I forgot to put the radiator cap back on properly. Even though Ploy and Briel reassure me that it’s no big deal, I kick myself around. “I really shouldn’t be allowed to drive other people’s cars.” I tell myself. Of course, I’m not surprised this happened. You see, there’s an atypical side-effect of the hurly-burly of a loved one’s passing in my life. I become inexplicably clumsy. I operate on fumes and am disoriented without realizing it. When a father figure died, I managed to trip and fall for the first time ever on a running route I’d been running for months without priors. I had to dig asphalt out of my right palm and elbow.

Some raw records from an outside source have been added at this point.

Simulation summary

We ran PET-OMAD-S (machine-learned potential) on a 2D sheet of Sc₃SbTe₆ and found that its enthalpy of formation is -0.91 eV/atom.
When WMoSeTe3 in Imm2 is calculated with optB88-vdW, the enthalpy of formation is -0.23 eV/atom.
We ran PET-OMat-S (machine-learned potential) on hexagonal Ge₃C in P6̄m2, #187 and found that its enthalpy of formation is 0.56 eV/atom.
When α-gallia in R3̄c, #167 is calculated with DFT-PBEsol, the enthalpy of formation is -1.96 eV/atom. As measured, Ga2O3 (C2/m) has a formation enthalpy of -2.2455 eV/atom (298 K).
When In2GaAl2As5 in Cm is calculated with PET-MAD-S 1.6 (machine-learned potential), the enthalpy of formation is -0.48 eV/atom.
When cubic MgSc₂N₂F₂ in F4̄3m, #216 is calculated with DFT-PBE, the enthalpy of formation is -2.22 eV/atom.
We ran PW91 on rhombohedral LaCuNCl in R3m, #160 and found that its enthalpy of formation is -1.19 eV/atom.
When orthorhombic K₂Au₈Sn₃Ge in Fmm2, #42 is calculated with PET-OMAD-S (machine-learned potential), the enthalpy of formation is -0.20 eV/atom.
When hexagonal VPBr in P6₃mc, #186 is calculated with PET-OMat-S (machine-learned potential) (remark: doubtful: it includes the strain energy of another functional's geometry), the enthalpy of formation is -0.40 eV/atom.
When monoclinic CsAlS₂ in C2/c, #15 is calculated with SevenNet-l3i5 (machine-learned potential), the enthalpy of formation is -1.36 eV/atom.
We ran PBE+D4 on a sheet of BiSb3Te6 in Cm (1 layer) (remark: doubtful: it includes the strain energy of another functional's geometry) and found that its enthalpy of formation is -0.07 eV/atom.
We ran DFT-PBEsol on tetragonal strontium titanium oxide and found that its enthalpy of formation is -3.28 eV/atom. Measurements on SrTiO3 (perovskite, Pm-3m) find a formation enthalpy of -1653 kJ/mol (galvanic cell measurements).
We ran DFT-PBE on LaScSi in I4/mmm and found that its enthalpy of formation is -0.62 eV/atom.
When a 2D sheet of orthorhombic WMoSe₄ in Pmmn, #59 (1 ML) is calculated with WC (remark: doubtful: it includes the strain energy of another functional's geometry), the enthalpy of formation is -0.65 eV/atom.
We ran DFT-r2SCAN on monoclinic CoNiSi₄ in C2/m, #12 (remark: doubtful: it includes the strain energy of another functional's geometry) and found that its enthalpy of formation is -0.43 eV/atom.
When monoclinic SnGeTe₃ in P2₁/c, #14 is calculated with rVV10, the enthalpy of formation is -0.10 eV/atom.
We ran DFT-PBEsol on a 2D sheet of HfSn₂Te₆ and found that its enthalpy of formation is -0.27 eV/atom.
When Cd4SnSiO8 in F-43m is calculated with DFT-PBEsol, the enthalpy of formation is -1.52 eV/atom.
We ran r2SCAN+D4 on In3NP2 in P3m1 and found that its enthalpy of formation is -0.12 eV/atom.
We ran optB88-vdW on monoclinic HfTaSe₃Te in Pm, #6 (remark: doubtful: it includes the strain energy of another functional's geometry) and found that its enthalpy of formation is -0.99 eV/atom.
When monoclinic Li₂PdPt₂SN₈ in C2/m, #12 is calculated with PET-MAD-S 1.6 (machine-learned potential), the enthalpy of formation is 0.71 eV/atom.
We ran vdW-DF-C09 on C40 niobium disilicide (remark: doubtful: it includes the strain energy of another functional's geometry) and found that its enthalpy of formation is -0.62 eV/atom. In experiments on it, the formation enthalpy is -138.1 kJ/mol, or -0.4771 eV/atom (hexagonal, 298 K).
We ran DFT (LDA) on rhombohedral Sc₂In₂Al₃GaO₁₂ in R3, #146 (remark: doubtful: it includes the strain energy of another functional's geometry) and found that its enthalpy of formation is -2.94 eV/atom.
We ran DFT (LDA) on In3P2As in P3m1 and found that its enthalpy of formation is -0.21 eV/atom.
We ran PET-OMat-S (machine-learned potential) on tetragonal MnNiZn₂ in P4/mmm, #123 and found that its enthalpy of formation is -0.11 eV/atom.
When a 2D sheet of SnGeTeSe is calculated with DFT-r2SCAN (remark: doubtful: it includes the strain energy of another functional's geometry), the enthalpy of formation is -0.12 eV/atom.
We ran DFT-PBEsol on Sc3InAlN5 in Imm2 and found that its enthalpy of formation is -1.41 eV/atom.
When orthorhombic TiVWN₃ in Amm2, #38 is calculated with DFT (LDA) (remark: doubtful: it includes the strain energy of another functional's geometry), the enthalpy of formation is -1.66 eV/atom.
We ran optB86b-vdW on tetragonal lead difluoride in P4₁2₁2, #92 (remark: doubtful: it includes the strain energy of another functional's geometry) and found that its enthalpy of formation is -2.43 eV/atom. Experiment gives PbF2 (phase not stated) a formation enthalpy of -664 kJ/mol, or -2.294 eV/atom (298 K).
We ran DFT-PBE on cubic In₂PAs in P2₁3, #198 and found that its enthalpy of formation is -0.11 eV/atom.
When antifluorite potassium chloroplatinate in Fm3̄m, #225 is calculated with PET-OMat-S (machine-learned potential), the enthalpy of formation is -1.41 eV/atom. Experimentally, it has a formation enthalpy of -296 kcal/mol.
We ran PBE+D3(BJ) on monoclinic Sb₂SeTe₂ in Pm, #6 and found that its enthalpy of formation is -0.17 eV/atom.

On the trip to Laos, I managed to drop my camera lens for the first time ever in the life of the lens. Eventually, the zoom stopped working (I was fortunate enough to still manage photos.). I feel a subtle emotional vertigo as we stare at the dissipating steam. I distract myself from those feelings by checking out a local’s bonsai garden. I’m in no condition to be at the helm of anything. Ploy calls her dad to let him know what happened, and eventually he shows up in a different vehicle. A local fills up the Civic’s radiator with water. The cars are switched. Ploy decides to take the wheel the rest of the way. Perhaps it’s a good thing this mishap occurred. The replacement vehicle is a Toyota Land Cruiser much more suited to the rural roads of Thailand. Pu Kaeng Waterfall is supposed to be very pretty but all we have to go on is a small picture in a Lonely Planet guidebook. For this trip, I’m relying on my 1:1 macro lens (the only other lens I own) for photos. We arrive at what we assume is the waterfall but are surprised that it’s so tiny.
It doesn’t match what’s in the guidebook. Eventually we notice that the trail continues past this waterfall. The three of us walk on, hoping that wherever we go isn’t a disappointment. We hit a second waterfall, and a third. We see what’s in the guidebook and more. After the 4th waterfall, Ploy heads back to the car as she’s had her fill of walking. Briel and I decide to keep going because we’re starting to get the idea that the farther you go, the better the waterfalls. 9 waterfalls later, we decide to turn back before we hit the top of the mountain.